EXERCISE:
List every euro amount given in the Veltyco report excerpt below, in order of appearance, and state the measure and year each one belongs to.

Veltyco is a company focused on generating marketing leads and entering into marketing contracts for the activities of its sportsbook partner in sports betting and casinos games as well as operating its own Bet90 sportsbook and casino games, in which it has a 51% interest. During the fourth quarter of 2018, the Group ceased its marketing activities relating to lottery and online financial trading verticals.

 

Results and dividends

The Group's result for the year, after taxation, amounted to a loss of €16.7 million (2017: profit of €6.8 million). The Group's 2018 result is highly impacted by the impairment of receivables and intangible assets relating to the Group's marketing activities and operations across its three verticals. The operating EBITDA (after adjustments for impairments, amortisation and depreciation) for the full year 2018 amounted to €0.5 million (2017: €8.1 million).

 

As a result of the above, the Directors are proposing not to pay a dividend for the year ended 31 December 2018.

 

Future developments

Future developments are discussed in the Strategic Report.

 

Financial Risk Management

The Board is responsible for setting the objectives and underlying principles of financial risk management for the Group. The Board establishes the detailed policies such as authority levels, oversight responsibilities, risk identification and measurement and exposure limits.

 

Capital risk management

The Company's objectives when managing capital are to safeguard the Group's ability to continue as a going concern in order to provide returns for shareholders.

INFORMATION:
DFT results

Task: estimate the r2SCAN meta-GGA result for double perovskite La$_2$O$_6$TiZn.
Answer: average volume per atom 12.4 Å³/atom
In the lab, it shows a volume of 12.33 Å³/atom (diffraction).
--
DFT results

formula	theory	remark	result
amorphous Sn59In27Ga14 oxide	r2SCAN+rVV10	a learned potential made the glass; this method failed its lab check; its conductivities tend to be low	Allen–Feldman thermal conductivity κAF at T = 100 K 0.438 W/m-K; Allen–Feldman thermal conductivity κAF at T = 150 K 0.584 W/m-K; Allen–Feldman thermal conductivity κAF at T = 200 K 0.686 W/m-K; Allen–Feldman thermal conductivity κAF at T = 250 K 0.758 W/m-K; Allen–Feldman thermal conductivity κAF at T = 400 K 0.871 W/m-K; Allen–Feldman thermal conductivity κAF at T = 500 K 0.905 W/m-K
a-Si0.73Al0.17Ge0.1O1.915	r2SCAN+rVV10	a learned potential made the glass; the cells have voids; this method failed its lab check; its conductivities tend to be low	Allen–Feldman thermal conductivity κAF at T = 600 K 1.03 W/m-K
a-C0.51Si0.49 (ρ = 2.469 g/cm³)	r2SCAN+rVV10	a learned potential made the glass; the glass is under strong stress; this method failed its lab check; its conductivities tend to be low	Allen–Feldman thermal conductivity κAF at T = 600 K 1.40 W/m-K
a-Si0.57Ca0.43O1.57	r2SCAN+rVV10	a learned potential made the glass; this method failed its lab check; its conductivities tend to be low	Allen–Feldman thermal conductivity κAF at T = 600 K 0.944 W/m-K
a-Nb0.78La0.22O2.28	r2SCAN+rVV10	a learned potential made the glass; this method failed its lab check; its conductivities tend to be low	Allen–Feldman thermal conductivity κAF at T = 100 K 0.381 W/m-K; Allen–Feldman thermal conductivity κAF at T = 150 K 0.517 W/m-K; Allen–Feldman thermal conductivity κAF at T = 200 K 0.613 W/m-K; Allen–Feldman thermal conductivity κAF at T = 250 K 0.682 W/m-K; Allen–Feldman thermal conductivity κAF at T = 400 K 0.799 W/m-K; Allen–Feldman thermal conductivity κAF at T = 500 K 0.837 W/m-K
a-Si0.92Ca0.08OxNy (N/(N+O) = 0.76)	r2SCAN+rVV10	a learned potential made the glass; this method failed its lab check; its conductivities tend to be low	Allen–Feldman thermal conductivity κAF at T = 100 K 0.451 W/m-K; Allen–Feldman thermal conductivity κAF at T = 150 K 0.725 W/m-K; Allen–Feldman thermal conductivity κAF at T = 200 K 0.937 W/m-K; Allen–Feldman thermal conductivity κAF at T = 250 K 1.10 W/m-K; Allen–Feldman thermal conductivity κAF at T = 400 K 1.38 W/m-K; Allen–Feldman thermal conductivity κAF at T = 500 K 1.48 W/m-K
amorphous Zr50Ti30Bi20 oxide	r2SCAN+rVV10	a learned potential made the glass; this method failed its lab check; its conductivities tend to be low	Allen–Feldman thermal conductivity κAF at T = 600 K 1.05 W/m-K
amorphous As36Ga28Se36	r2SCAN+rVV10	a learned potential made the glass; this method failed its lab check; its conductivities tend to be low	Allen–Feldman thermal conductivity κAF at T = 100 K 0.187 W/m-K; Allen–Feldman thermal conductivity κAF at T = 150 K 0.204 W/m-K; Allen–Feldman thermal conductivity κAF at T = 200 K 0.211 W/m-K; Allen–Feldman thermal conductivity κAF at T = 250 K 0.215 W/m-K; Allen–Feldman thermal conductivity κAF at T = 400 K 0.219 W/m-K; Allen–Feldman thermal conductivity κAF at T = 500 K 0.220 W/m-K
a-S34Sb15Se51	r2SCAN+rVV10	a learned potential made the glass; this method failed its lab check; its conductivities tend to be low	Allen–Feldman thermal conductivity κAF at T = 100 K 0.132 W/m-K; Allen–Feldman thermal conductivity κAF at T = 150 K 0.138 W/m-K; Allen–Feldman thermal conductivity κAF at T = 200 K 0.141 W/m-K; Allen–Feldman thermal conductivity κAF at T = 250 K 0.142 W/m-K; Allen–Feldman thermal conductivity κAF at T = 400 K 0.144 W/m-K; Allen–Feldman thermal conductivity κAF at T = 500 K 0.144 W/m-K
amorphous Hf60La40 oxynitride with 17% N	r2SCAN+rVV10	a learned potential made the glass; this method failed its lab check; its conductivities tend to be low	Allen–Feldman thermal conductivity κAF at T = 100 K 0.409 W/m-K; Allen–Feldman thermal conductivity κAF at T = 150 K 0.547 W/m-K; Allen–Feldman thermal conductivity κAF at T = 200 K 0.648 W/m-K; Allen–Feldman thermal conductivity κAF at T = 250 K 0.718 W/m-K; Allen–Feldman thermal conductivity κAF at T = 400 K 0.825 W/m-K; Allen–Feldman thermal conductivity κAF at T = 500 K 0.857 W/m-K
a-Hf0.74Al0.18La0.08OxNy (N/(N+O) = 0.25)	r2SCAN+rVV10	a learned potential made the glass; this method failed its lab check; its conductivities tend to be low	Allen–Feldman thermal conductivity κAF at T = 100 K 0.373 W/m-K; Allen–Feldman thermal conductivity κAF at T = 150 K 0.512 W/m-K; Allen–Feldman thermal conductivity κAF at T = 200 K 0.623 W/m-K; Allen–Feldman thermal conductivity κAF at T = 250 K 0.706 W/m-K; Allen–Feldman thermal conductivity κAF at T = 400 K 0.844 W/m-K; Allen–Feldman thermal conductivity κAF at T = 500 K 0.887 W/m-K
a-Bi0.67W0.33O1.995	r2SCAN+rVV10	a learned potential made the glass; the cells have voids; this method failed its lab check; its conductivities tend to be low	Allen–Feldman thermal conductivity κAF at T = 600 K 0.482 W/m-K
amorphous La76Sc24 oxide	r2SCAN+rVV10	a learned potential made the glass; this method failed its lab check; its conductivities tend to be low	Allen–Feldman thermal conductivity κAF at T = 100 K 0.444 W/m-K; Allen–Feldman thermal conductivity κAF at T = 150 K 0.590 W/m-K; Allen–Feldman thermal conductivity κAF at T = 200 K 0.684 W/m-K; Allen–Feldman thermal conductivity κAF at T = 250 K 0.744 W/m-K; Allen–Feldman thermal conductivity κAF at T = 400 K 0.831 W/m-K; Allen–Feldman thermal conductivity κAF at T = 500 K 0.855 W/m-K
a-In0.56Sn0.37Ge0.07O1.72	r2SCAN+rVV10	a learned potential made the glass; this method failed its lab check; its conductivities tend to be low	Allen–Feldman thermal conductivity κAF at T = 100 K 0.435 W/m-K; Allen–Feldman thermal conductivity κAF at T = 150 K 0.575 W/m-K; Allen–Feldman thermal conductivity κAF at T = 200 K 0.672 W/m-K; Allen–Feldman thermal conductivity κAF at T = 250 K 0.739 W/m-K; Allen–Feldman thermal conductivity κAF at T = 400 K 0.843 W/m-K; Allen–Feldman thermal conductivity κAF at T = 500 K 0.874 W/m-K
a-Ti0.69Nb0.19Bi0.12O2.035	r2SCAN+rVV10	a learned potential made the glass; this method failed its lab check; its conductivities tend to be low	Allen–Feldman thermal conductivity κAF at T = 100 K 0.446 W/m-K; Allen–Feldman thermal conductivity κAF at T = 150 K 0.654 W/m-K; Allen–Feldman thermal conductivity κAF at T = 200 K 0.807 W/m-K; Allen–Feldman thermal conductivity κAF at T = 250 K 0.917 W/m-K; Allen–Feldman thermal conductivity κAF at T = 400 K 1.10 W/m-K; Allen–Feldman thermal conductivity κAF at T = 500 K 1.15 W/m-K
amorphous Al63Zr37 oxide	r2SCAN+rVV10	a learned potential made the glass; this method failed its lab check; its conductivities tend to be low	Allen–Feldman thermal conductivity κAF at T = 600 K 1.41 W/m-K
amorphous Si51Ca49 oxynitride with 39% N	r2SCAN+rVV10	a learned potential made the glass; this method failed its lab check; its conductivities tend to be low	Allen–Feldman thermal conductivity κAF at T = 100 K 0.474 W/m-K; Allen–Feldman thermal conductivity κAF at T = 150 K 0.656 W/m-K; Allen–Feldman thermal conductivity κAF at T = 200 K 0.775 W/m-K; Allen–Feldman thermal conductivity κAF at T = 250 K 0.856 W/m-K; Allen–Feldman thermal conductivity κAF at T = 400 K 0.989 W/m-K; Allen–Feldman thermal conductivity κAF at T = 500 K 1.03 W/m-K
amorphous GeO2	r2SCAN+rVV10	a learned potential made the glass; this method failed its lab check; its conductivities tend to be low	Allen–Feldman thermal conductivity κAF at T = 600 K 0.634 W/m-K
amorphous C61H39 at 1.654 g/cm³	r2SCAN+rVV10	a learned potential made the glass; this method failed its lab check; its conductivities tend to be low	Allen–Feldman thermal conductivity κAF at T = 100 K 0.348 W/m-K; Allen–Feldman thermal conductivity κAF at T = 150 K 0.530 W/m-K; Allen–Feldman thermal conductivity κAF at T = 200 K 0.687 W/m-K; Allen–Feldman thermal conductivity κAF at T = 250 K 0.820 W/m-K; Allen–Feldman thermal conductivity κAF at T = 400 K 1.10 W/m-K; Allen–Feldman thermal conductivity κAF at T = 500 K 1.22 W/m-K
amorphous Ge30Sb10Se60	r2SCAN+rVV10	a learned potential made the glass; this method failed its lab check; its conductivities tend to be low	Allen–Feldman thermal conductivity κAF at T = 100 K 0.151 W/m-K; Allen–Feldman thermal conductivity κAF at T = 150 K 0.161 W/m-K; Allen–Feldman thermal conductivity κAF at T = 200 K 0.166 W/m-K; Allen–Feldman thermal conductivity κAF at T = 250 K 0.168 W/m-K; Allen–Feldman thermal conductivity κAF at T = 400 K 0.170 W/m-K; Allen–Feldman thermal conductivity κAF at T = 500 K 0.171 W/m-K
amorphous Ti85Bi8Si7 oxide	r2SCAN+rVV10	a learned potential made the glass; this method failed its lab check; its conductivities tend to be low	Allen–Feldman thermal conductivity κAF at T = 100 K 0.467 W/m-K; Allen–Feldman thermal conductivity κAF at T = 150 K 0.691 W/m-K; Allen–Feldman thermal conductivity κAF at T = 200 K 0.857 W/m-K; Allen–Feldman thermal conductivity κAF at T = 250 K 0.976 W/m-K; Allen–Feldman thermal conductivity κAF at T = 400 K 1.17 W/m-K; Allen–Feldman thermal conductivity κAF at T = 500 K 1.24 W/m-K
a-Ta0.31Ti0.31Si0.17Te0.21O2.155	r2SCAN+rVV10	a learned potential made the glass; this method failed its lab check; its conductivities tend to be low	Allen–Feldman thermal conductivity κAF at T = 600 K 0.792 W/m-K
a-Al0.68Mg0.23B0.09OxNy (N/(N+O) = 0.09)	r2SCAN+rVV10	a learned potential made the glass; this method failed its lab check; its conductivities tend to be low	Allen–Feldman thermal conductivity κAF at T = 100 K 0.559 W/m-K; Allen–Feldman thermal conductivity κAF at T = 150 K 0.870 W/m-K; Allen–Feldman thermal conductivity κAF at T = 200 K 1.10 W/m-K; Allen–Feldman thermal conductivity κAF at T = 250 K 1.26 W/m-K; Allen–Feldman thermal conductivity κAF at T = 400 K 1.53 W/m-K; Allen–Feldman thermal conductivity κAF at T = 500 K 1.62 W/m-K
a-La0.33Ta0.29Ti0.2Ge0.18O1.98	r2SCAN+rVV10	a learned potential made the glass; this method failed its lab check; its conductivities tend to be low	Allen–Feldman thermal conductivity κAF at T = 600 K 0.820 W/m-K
==
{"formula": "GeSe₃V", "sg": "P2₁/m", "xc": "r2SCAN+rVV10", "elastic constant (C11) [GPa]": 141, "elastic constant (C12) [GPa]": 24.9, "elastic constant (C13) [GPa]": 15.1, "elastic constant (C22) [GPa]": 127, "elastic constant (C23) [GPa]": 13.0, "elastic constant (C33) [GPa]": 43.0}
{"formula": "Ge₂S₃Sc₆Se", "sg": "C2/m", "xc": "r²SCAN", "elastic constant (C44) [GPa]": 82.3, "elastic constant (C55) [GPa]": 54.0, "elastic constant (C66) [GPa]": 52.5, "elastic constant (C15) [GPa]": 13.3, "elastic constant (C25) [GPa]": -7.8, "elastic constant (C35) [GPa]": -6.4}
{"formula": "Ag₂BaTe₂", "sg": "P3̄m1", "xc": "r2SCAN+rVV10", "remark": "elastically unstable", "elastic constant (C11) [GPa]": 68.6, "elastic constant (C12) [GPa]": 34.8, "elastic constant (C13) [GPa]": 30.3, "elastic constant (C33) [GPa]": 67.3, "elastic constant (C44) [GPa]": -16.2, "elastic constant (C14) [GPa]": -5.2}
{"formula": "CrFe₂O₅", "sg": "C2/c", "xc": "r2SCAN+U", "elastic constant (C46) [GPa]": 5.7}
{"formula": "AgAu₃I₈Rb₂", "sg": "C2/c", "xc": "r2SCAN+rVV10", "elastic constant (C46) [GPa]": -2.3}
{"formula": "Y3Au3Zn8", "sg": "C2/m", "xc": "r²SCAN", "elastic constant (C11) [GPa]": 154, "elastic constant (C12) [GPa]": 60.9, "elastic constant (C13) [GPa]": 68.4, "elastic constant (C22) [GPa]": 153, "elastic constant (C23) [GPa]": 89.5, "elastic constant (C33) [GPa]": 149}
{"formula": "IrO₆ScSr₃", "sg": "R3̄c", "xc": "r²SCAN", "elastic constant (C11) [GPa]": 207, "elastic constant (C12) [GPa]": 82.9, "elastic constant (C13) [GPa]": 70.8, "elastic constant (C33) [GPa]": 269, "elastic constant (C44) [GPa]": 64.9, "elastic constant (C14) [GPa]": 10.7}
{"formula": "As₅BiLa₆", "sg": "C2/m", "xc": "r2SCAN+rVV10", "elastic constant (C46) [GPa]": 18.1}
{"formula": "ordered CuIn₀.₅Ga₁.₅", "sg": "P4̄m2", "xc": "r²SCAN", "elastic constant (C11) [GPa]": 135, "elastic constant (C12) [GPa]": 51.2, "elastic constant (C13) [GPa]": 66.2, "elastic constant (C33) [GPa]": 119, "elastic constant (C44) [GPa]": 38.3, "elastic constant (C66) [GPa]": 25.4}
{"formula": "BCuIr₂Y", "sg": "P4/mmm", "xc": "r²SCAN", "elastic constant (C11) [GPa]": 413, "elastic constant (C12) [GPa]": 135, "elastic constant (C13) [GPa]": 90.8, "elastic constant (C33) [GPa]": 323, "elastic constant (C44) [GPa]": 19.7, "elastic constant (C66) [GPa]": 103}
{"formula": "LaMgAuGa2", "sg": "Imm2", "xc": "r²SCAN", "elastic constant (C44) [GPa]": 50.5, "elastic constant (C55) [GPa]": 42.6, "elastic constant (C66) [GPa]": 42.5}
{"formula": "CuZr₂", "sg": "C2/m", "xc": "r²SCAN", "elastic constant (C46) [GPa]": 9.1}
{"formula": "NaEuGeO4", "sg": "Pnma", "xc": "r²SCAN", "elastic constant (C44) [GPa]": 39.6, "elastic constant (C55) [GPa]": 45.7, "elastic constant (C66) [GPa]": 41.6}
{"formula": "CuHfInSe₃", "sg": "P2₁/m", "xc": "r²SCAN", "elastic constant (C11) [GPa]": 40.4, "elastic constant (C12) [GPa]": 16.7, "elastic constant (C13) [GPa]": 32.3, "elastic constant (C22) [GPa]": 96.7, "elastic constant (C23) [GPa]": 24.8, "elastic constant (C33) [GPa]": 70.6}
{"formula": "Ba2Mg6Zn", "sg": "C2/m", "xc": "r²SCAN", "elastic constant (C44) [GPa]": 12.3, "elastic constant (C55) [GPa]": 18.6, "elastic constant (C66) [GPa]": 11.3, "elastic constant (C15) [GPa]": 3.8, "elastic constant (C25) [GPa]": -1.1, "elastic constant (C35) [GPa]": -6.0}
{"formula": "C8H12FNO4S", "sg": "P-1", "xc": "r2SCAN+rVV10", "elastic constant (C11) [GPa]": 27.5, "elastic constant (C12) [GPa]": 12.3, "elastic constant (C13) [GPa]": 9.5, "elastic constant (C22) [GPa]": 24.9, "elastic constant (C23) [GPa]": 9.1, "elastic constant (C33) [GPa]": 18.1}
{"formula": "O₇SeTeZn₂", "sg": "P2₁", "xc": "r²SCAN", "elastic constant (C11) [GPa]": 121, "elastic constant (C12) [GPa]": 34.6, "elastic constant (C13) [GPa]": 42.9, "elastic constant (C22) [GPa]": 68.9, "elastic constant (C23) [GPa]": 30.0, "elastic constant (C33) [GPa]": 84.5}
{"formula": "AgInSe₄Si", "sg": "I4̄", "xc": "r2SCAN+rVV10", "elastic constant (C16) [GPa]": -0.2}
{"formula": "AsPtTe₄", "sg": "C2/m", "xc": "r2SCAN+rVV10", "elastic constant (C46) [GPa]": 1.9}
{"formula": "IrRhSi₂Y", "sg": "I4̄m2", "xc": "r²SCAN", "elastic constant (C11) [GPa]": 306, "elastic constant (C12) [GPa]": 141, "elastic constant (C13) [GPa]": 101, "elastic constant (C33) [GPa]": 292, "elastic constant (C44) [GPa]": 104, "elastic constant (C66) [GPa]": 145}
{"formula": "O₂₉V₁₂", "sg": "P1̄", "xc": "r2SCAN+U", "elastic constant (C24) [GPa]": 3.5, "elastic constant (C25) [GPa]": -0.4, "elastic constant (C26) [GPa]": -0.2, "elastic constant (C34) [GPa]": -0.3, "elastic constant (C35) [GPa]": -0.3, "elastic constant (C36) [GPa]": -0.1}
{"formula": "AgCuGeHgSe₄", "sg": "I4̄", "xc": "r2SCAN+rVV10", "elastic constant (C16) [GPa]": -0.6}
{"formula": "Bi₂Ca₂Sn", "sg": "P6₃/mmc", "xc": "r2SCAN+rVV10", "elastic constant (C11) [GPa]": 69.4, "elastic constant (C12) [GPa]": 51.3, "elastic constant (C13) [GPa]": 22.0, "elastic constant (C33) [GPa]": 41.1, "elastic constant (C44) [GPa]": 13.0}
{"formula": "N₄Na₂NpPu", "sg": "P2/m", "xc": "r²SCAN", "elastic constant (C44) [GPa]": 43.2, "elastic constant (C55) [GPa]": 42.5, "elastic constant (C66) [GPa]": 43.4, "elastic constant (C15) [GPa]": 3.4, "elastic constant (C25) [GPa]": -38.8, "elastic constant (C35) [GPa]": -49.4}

EXERCISE SOLUTION:
- €16.7 million: loss after taxation, 2018
- €6.8 million: profit after taxation, 2017
- €0.5 million: operating EBITDA (after adjustments for impairments, amortisation and depreciation), 2018
- €8.1 million: operating EBITDA (after adjustments for impairments, amortisation and depreciation), 2017